The Miami Herald
September 26, 2000

Cuban poet Heberto Padilla dies

 His critical works brought him persecution, arrest


 Heberto Padilla, a celebrated Cuban poet whose arrest turned the world's leading intellectuals against
 the Cuban revolution, died Monday in Auburn, Ala., where he was teaching at the university.

 When he did not arrive for class, students went to his apartment and found that he had died in his sleep,
 apparently from a heart attack. He was 68.

 Widely hailed as one of the best Cuban poets of his generation, he composed heartfelt odes to love and
 life in the tropics and to a revolution betrayed.

 Before Americans heard his poetry, many knew his name.

 In virtual house arrest by Fidel Castro's government since 1971, Padilla came to
 the United States in 1980 thanks to the intervention of Sen. Ted Kennedy. He was
 later honored by President Ronald Reagan in a nationally televised address.

 His ordeal as a persecuted intellectual in Cuba in the late 1960s and '70s became
 known worldwide as ``The Padilla Affair'' and earned him the backing of some of
 the world's most renowned writers.

 A frequent visitor and literature professor in Miami, the Miami Book Fair
 International honored Padilla in 1998 on the 30th anniversary of his most
 celebrated and controversial book Fuera del juego (Out of the Game) -- a daring
 and powerful collection of poetry that was chastised by the Cuban government as
 a challenge to the revolution.

 In 1968, at a time when no intellectual inside Cuba had dared to publicly question
 the Castro regime, a panel of judges awarded Cuba's highest literary prize to
 Padilla's book. The Cuban government was outraged. The state-sponsored Union
 of Cuban Writers and Artists, which gave the prize, was forced to issue a
 statement that ran as an appendix to the book and criticized it as a
 counterrevolutionary work.

 The action marginalized Padilla, who was constantly under surveillance by state
 security. Two years later, after officials learned he was writing a novel that also
 would be an affront to the government, he was arrested.

 He was then forced to perform a humiliating act of self-criticism by reading a
 statement before the writers union saying he had been wrong for questioning and
 challenging the revolution. He let the world know he was not the author of the
 statement -- and that he was acting against his will -- by letting the grammatical
 mistakes of the state security official who wrote it stand.

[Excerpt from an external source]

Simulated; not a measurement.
{"material": "amorphous In₅₉Sn₂₃Si₁₈ oxide", "family": "amorphous oxide semiconductors", "design": {"base": "In", "second": "Sn", "second_percent": 23, "third": "Si", "third_percent": 18, "fourth": null, "fourth_percent": 0}, "nominal_atomic_percent": {"In": 21.81, "O": 63.03, "Si": 6.65, "Sn": 8.5}, "method": "One cell of this glass, which learned potentials quenched from the melt and DFT then relaxed. One cell's values scatter about the glass's. Springs kept the hot anions from pairing. So fast a quench leaves more disorder than a real glass has, and the composition may really crystallise or unmix. VASP then calculated the cells in r²SCAN+rVV10 at one k-point, without spin. A cell counts as relaxed if no force is over 0.15 eV/Å. A learned potential proposes how the ions follow a strain or a field, and directions in which it slides are pinned. That can leave one cell's modulus a fifth too high. The moduli are Voigt's averages, an upper bound. Neighbours are counted within 1.32 times the cation's usual distance to its three nearest anions, and their means are over the cations. The mean bond length averages each kind of bond's median. The formation energy is from the elements' crystals and molecules, whose runs had their own cutoff and k-meshes, with no correction. The electrons' responses are plain r²SCAN's. The spectrum is of independent electrons on a finer mesh, with the empty bands raised by HSE06's shift. Tauc's line is fitted where α is 30,000 to 200,000 per cm, and no gap is given where it ends well below the cells' lowest transitions. The index is at 633 nm, from ε∞ in a finite field, with that spectrum's dispersion.", "check_against_measurements": {"summary": "Against measurements on dense films and bulk glasses of oxides and oxynitrides, this method's mean error, and its root-mean-square error in a change, were: density 1% low and 5% (45 cases); Young's modulus 18% low and 21% (29 cases); index 1% high and 3% (34 cases); dielectric constant κ 3% low and 37% (76 cases); Tauc gap 13% low and 23% (31 cases, and 1 with no value). Over amorphous materials of all sorts, they were 1% high and 2% for 50 bond lengths, and 1% high and 13% for 53 coordination numbers. No formation energy or thermal conductivity was compared.", "properties": {"density": {"bar": "met", "least_change_taken_as_resolved": "12%"}, "Young's modulus": {"bar": "missed, with an error in a change of 21% (23% among films), against a bar of 11% and 64% for predicting no change", "least_change_taken_as_resolved": "26%"}, "refractive index": {"bar": "missed, with an error in a change of 4.1% among films, against a bar of 3.5% and 19% for predicting no change", "least_change_taken_as_resolved": "7%"}, "dielectric constant κ": {"bar": "missed, with an error in a change of 37% (45% among films), against a bar of 15% and 90% for predicting no change", "least_change_taken_as_resolved": "57%"}, "mean bond length": {"bar": "missed, with an error in a change of 2.7% among films, against a bar of 2% and 22% for predicting no change", "least_change_taken_as_resolved": "4%"}, "mean coordination number": {"bar": "missed, with an error in a change of 13% (15% among films), against a bar of 10% and 69% for predicting no change", "least_change_taken_as_resolved": "17%"}}}, "atoms_in_the_cell": {"In": 22, "O": 65, "Si": 7, "Sn": 9}, "density_g_per_cm3": 6.083, "youngs_modulus_gpa": 104.063, "mean_coordination": 5.447, "mean_bond_length_angstrom": 2.07, "formation_energy_ev_per_atom": -2.011, "static_dielectric_constant": 14.241, "bulk_modulus_gpa": 112.663, "shear_modulus_gpa": 38.655, "hse06_gap_between_levels_at_gamma_ev": 2.458, "failures": [], "structure_from_the_learned_potential": {"cubic_cell_side_angstrom": 10.982, "positions_angstrom": {"In": [[2.503, 7.275, 1.51], [2.026, 7.308, 8.441], [1.051, 3.22, 5.592], [5.612, 10.313, 3.154], [4.704, 1.871, 8.998], [8.048, 6.441, 10.171], [4.269, 9.798, 10.403], [9.337, 1.05, 6.728], [9.724, 10.217, 2.063], [3.705, 4.658, 3.422], [5.912, 2.24, 5.99], [4.133, 7.734, 5.216], [1.186, 7.019, 4.761], [10.156, 1.369, 10.192], [6.808, 8.922, 7.614], [7.059, 7.247, 2.86], [5.696, 4.498, 0.338], [9.507, 4.812, 4.298], [3.767, 2.006, 1.125], [1.679, 0.039, 8.07], [0.828, 2.497, 2.263], [1.618, 3.43, 9.493]], "O": [[2.647, 6.714, 6.451], [5.152, 0.274, 4.965], [5.395, 8.296, 3.639], [8.075, 9.142, 3.263], [7.305, 7.844, 5.741], [5.691, 2.825, 1.52], [9.473, 7.923, 9.336], [5.485, 0.601, 7.432], [6.404, 9.259, 9.641], [1.406, 1.665, 4.187], [0.291, 0.335, 6.518], [2.976, 4.035, 5.182], [1.819, 3.743, 7.484], [3.545, 3.114, 10.289], [8.737, 4.471, 9.437], [1.001, 9.136, 8.598], [2.686, 3.52, 2.09], [7.476, 7.807, 0.709], [10.074, 6.013, 0.485], [1.106, 10.19, 2.797], [10.142, 8.383, 1.238], [7.201, 3.801, 7.247], [7.918, 3.418, 3.124], [0.67, 1.643, 8.859], [9.133, 6.568, 2.991], [2.934, 0.121, 6.345], [6.524, 2.93, 9.697], [5.836, 5.906, 9.761], [1.445, 7.344, 10.646], [5.231, 0.802, 10.858], [5.117, 5.985, 6.282], [0.72, 6.861, 2.586], [2.735, 9.358, 0.916], [4.569, 3.14, 7.325], [0.41, 6.075, 8.201], [3.969, 6.142, 0.476], [1.867, 1.003, 1.022], [9.064, 5.51, 6.306], [3.326, 5.549, 8.894], [3.74, 0.216, 2.506], [8.617, 2.276, 0.305], [7.143, 0.765, 2.692], [10.368, 4.006, 2.475], [3.963, 7.949, 9.394], [7.654, 5.065, 0.815], [5.473, 3.411, 4.315], [7.258, 5.419, 4.413], [9.988, 1.277, 2.296], [7.962, 10.524, 0.43], [0.161, 3.19, 0.027], [8.462, 10.029, 6.919], [2.092, 8.919, 4.973], [5.609, 9.486, 1.107], [7.662, 6.915, 8.074], [10.364, 7.969, 5.841], [0.459, 5.118, 4.904], [4.853, 9.166, 6.691], [3.115, 6.666, 3.53], [9.933, 10.62, 4.371], [5.67, 5.263, 2.523], [8.731, 1.961, 8.504], [9.908, 2.71, 5.182], [7.695, 1.311, 5.439], [10.65, 10.536, 0.001], [3.357, 0.195, 9.219]], "Si": [[4.524, 10.75, 6.37], [10.259, 6.873, 1.853], [6.562, 4.233, 3.472], [7.801, 3.334, 8.718], [2.34, 10.643, 1.849], [6.948, 9.26, 0.206], [4.307, 6.438, 9.885]], "Sn": [[8.814, 9.085, 5.148], [1.183, 10.728, 4.803], [9.418, 4.115, 0.693], [7.087, 5.785, 6.445], [8.726, 1.655, 3.779], [0.03, 8.699, 10.341], [9.812, 6.919, 7.524], [6.934, 1.369, 0.764], [3.501, 4.802, 6.938]]}}, "structure_relaxed_by_dft": {"cubic_cell_side_angstrom": 10.966, "positions_angstrom": {"In": [[2.499, 7.258, 1.507], [2.024, 7.297, 8.43], [1.052, 3.215, 5.593], [5.604, 10.283, 3.155], [4.694, 1.867, 8.992], [8.034, 6.429, 10.147], [4.264, 9.787, 10.398], [9.317, 1.05, 6.73], [9.713, 10.209, 2.051], [3.712, 4.652, 3.416], [5.9, 2.239, 5.979], [4.137, 7.715, 5.212], [1.191, 7.002, 4.751], [10.149, 1.376, 10.191], [6.8, 8.913, 7.609], [7.042, 7.22, 2.841], [5.675, 4.474, 0.311], [9.494, 4.802, 4.296], [3.762, 2.003, 1.138], [1.669, 0.051, 8.069], [0.82, 2.507, 2.261], [1.614, 3.459, 9.486]], "O": [[2.643, 6.707, 6.446], [5.143, 0.271, 4.957], [5.394, 8.27, 3.644], [8.057, 9.123, 3.247], [7.292, 7.825, 5.728], [5.69, 2.825, 1.543], [9.452, 7.933, 9.313], [5.481, 0.593, 7.43], [6.395, 9.255, 9.631], [1.404, 1.661, 4.185], [0.279, 0.322, 6.515], [2.975, 4.025, 5.171], [1.817, 3.742, 7.475], [3.548, 3.121, 10.289], [8.732, 4.472, 9.408], [1.004, 9.124, 8.582], [2.675, 3.519, 2.091], [7.472, 7.789, 0.704], [10.045, 6.009, 0.476], [1.082, 10.177, 2.792], [10.134, 8.375, 1.238], [7.199, 3.788, 7.219], [7.916, 3.392, 3.104], [0.669, 1.665, 8.844], [9.116, 6.565, 2.993], [2.927, 0.117, 6.341], [6.502, 2.946, 9.671], [5.835, 5.906, 9.734], [1.442, 7.322, 10.63], [5.231, 0.805, 10.855], [5.115, 5.967, 6.271], [0.72, 6.839, 2.581], [2.719, 9.343, 0.907], [4.565, 3.135, 7.321], [0.406, 6.055, 8.208], [3.969, 6.133, 0.473], [1.859, 1.011, 1.023], [9.064, 5.502, 6.302], [3.324, 5.54, 8.883], [3.726, 0.202, 2.509], [8.588, 2.286, 0.284], [7.137, 0.75, 2.704], [10.358, 4.027, 2.472], [3.958, 7.949, 9.379], [7.627, 5.05, 0.807], [5.464, 3.391, 4.297], [7.252, 5.386, 4.406], [9.972, 1.289, 2.274], [7.967, 10.51, 0.434], [0.16, 3.199, 0.035], [8.448, 10.012, 6.906], [2.091, 8.909, 4.951], [5.609, 9.472, 1.115], [7.644, 6.907, 8.061], [10.348, 7.962, 5.82], [0.46, 5.111, 4.904], [4.847, 9.143, 6.683], [3.118, 6.658, 3.523], [9.899, 10.625, 4.358], [5.667, 5.261, 2.511], [8.714, 1.952, 8.503], [9.895, 2.708, 5.175], [7.681, 1.309, 5.44], [10.658, 10.525, 10.958], [3.349, 0.197, 9.213]], "Si": [[4.517, 10.73, 6.366], [10.241, 6.863, 1.85], [6.555, 4.208, 3.446], [7.791, 3.331, 8.7], [2.319, 10.626, 1.844], [6.95, 9.246, 0.209], [4.307, 6.436, 9.865]], "Sn": [[8.792, 9.072, 5.131], [1.186, 10.715, 4.805], [9.398, 4.112, 0.697], [7.085, 5.772, 6.432], [8.725, 1.638, 3.783], [0.032, 8.683, 10.324], [9.806, 6.915, 7.512], [6.93, 1.364, 0.789], [3.501, 4.794, 6.926]]}}, "run_times": ["melt and quench on the learned potential PET-MAD-S 1.6 (with VASP's single points, to correct its pressure), 6 runs (100 to 103 atoms): 2,034 to 5,401 s each on 16 vCPUs (AMD EPYC, Intel Xeon).", "r²SCAN+rVV10 relaxation in VASP, 6 runs (100 to 103 atoms): 450 to 2,892 s each on 16 vCPUs (AMD EPYC, Intel Xeon).", "r²SCAN response to a field in VASP, 4 runs (100 to 103 atoms): 2,196 to 3,029 s each on 16 vCPUs (AMD EPYC).", "r²SCAN+rVV10 force constants in VASP, 4 runs (100 to 103 atoms): 766 to 1,273 s each on 16 vCPUs (AMD EPYC, Intel Xeon).", "r²SCAN+rVV10 elastic constants in VASP, 6 runs (100 to 103 atoms): 1,210 to 1,951 s each on 16 vCPUs (AMD EPYC, Intel Xeon).", "HSE06 levels in VASP, 4 runs (100 to 103 atoms): 155 to 329 s each on 16 vCPUs (AMD EPYC, Intel Xeon).", "r²SCAN optical spectrum in VASP, 4 runs (100 to 103 atoms): 823 to 2,220 s each on 16 vCPUs (AMD EPYC, Intel Xeon)."]}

 The scandal brought international condemnation to a revolutionary process that
 until then had enjoyed widespread support from world intellectuals.

 In exile, Padilla published in 1984 the novel that Cuban police were seeking but
 never found -- En mi jardín pastan los héroes (Heroes Graze My Garden), which
 he had smuggled out of Cuba as a satchel of letters.

 In the United States, Padilla taught literature at Princeton, New York University
 and the University of Miami, among others. He also co-edited the literary
 magazine Linden Lane with his then wife, Belkis Cuza Male.

 Padilla also wrote a memoir of his two decades under Castro -- La mala memoria,
 published in English by Farrar Straus Giroux as Self-Portrait of the Other (1990).
 He is also the author of El hombre junto al mar (Man by the Sea, 1981) and El
 justo tiempo humano (The Exact Human Time, 1962), which his sister Martha,
 also a poet, described as ``the manuscript of a human being burdened by the
 weight of his generation.''

 Padilla's works have been translated into 14 languages. Many a woman has been
 courted with the cadence of his stanzas, the beauty of his way with words.

 In a bilingual anthology of his poems titled Legacies, Padilla wrote: ``Death if it
 wants can wear its black cape/ and its searing yellow halo/ and do whatever it
 wants; but love, let love be/ the way it is in the tropics.''

 But it was the political poetry inspired by his poignant experiences that brought
 Padilla worldwide acclaim. Among his prize-winning poems in Out of the Game,
 was Poetica (Poetics):

 ``Tell your truth/ tell, at least, your truth./ And then,/ let anything happen: let them
 rip your beloved page, / let them knock your door down with stones, / let people /
 crowd before your body / as if you were / a prodigy or a dead man.''

 Padilla is survived by his children, Giselle, María, Carlos and Ernesto; his sister,
 Martha; brother Gilberto; and his companion Lourdes Gil.

 His family is making arrangements to bring his body to Miami for funeral services.